Reserve Bank of India keeps repo rate unchanged at 6.75%

Reserve Bank of India keeps repo rate unchanged at 6.75%
Raghuram Rajan speaking during a news conference at the RBI headquarters in Mumbai on Tuesday. India's central bank kept interest rates on hold December 1, citing rising inflation and 'weakness' in Asia's third-largest economy despite recent growth.

Mumbai - Raghuram Rajan, the governor of the central bank, kept the cash reserve ratio unchanged at four per cent.



by

Nithin Belle

Published: Tue 1 Dec 2015, 11:00 PM

Last updated: Wed 2 Dec 2015, 11:25 AM

After cutting the benchmark repo rate four times since the beginning of the year, the Reserve Bank of India on Tuesday decided not to tinker with the rates. The repo was kept unchanged at 6.75 per cent.
Unveiling the fifth bi-monthly monetary policy statement, Raghuram Rajan, the governor of the central bank, also kept the cash reserve ratio unchanged at four per cent. Since January, Rajan - who was under intense pressure from the government and industry to reduce rates - has slashed the repo by 125 basis points.
Coming just a day after the government announced that second-quarter GDP had expanded by 7.4 per cent, even surpassing China's growth rate, Rajan chose not to touch the key rates. He maintained the RBI's growth projection for fiscal 2015-16 at 7.4 per cent, though "with a mild downside bias."
The RBI governor has been cautiously lowering interest rates, worrying about the impact of inflation. "As anticipated in our previous policy, retail inflation measured by the consumer price index (CPI) increased for the third successive month in October, pushed up by a surge in the monthly momentum," remarked Rajan. "Food inflation rose sharply in October, driven especially by pulses."
CPI inflation excluding food, fuel, petrol and diesel also rose for three consecutive months on account of price increases in respect of housing, recreation and amusement, and personal care and effects, he noted.
In the September bi-monthly monetary policy statement, the bank had assessed that the inflation target for January 2016 at six per cent was within reach. Consequently, it front-loaded its policy action in response to weak domestic and global demand that were holding back investment, while noting that structural reforms and productivity improvements would continue to provide the main impetus for sustainable growth.

———

▸ **Prompt**: From the article on the Reserve Bank of India's repo rate decision, list the three areas whose price increases accounted for the rise in CPI inflation excluding food, fuel, petrol and diesel.

▸ **Information supplied**:
———

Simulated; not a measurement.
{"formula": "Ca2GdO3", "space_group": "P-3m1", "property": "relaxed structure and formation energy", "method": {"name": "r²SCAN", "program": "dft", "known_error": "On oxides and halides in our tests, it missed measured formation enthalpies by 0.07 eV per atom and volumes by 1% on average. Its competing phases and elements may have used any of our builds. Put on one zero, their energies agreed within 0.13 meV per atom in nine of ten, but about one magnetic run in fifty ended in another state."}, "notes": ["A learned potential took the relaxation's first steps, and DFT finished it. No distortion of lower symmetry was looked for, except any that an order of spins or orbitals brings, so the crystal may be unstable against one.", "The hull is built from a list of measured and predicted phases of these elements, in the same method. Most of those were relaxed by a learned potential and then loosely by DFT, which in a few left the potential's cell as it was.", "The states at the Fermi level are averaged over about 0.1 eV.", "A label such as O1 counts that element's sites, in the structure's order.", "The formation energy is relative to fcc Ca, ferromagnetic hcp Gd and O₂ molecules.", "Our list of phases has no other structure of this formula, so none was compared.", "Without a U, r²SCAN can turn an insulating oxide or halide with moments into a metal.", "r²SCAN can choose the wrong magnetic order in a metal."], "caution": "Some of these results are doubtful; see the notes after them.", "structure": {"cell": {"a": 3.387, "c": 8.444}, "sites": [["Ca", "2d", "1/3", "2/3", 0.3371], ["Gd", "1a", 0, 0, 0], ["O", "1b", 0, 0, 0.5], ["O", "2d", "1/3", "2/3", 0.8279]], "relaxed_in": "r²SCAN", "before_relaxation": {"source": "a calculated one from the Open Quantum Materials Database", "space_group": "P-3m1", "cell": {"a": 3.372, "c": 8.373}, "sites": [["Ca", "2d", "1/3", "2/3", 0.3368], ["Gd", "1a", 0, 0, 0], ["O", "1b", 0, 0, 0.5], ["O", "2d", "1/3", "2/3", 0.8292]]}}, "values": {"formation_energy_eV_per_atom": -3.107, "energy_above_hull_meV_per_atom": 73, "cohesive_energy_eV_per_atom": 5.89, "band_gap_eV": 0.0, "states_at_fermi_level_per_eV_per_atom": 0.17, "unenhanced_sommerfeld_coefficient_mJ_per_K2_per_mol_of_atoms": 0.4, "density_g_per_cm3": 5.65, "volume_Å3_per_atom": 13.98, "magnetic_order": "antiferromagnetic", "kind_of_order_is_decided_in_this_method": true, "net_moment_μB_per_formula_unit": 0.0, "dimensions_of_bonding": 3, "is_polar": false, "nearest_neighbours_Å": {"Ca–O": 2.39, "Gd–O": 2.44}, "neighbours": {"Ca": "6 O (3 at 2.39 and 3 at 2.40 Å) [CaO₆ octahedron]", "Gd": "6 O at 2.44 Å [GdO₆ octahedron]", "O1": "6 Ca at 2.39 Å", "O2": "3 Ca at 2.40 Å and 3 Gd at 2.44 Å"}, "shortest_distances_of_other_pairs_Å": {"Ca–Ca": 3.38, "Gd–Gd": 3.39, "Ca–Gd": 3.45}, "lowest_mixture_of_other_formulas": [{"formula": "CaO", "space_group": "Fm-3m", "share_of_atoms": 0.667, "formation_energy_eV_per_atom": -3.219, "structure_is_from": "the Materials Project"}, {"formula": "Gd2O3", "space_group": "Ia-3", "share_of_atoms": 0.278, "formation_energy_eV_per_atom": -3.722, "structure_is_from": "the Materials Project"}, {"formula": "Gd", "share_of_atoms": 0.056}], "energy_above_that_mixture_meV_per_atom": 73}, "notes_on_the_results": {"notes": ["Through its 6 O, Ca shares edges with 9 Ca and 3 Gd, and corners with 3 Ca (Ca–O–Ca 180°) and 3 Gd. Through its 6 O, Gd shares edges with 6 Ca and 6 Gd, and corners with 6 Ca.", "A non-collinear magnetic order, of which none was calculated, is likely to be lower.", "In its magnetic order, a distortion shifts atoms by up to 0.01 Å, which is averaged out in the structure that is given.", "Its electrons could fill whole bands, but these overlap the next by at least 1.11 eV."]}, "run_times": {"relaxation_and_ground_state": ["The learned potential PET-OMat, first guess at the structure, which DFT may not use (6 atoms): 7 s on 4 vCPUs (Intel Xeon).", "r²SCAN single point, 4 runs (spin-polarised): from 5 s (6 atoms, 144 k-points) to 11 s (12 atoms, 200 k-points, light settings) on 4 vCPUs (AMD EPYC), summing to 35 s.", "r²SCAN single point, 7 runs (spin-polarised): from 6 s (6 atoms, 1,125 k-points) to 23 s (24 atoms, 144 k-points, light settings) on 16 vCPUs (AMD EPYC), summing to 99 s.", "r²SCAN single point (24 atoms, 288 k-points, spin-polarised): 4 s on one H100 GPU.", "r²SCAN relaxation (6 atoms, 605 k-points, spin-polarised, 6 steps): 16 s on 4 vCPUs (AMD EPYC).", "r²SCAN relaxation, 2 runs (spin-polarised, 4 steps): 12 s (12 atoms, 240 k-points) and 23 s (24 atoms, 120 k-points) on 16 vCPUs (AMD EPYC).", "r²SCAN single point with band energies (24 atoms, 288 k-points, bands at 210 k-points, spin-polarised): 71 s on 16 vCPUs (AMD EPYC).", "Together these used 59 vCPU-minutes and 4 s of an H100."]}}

———

▸ **Response**:
- Housing
- Recreation and amusement
- Personal care and effects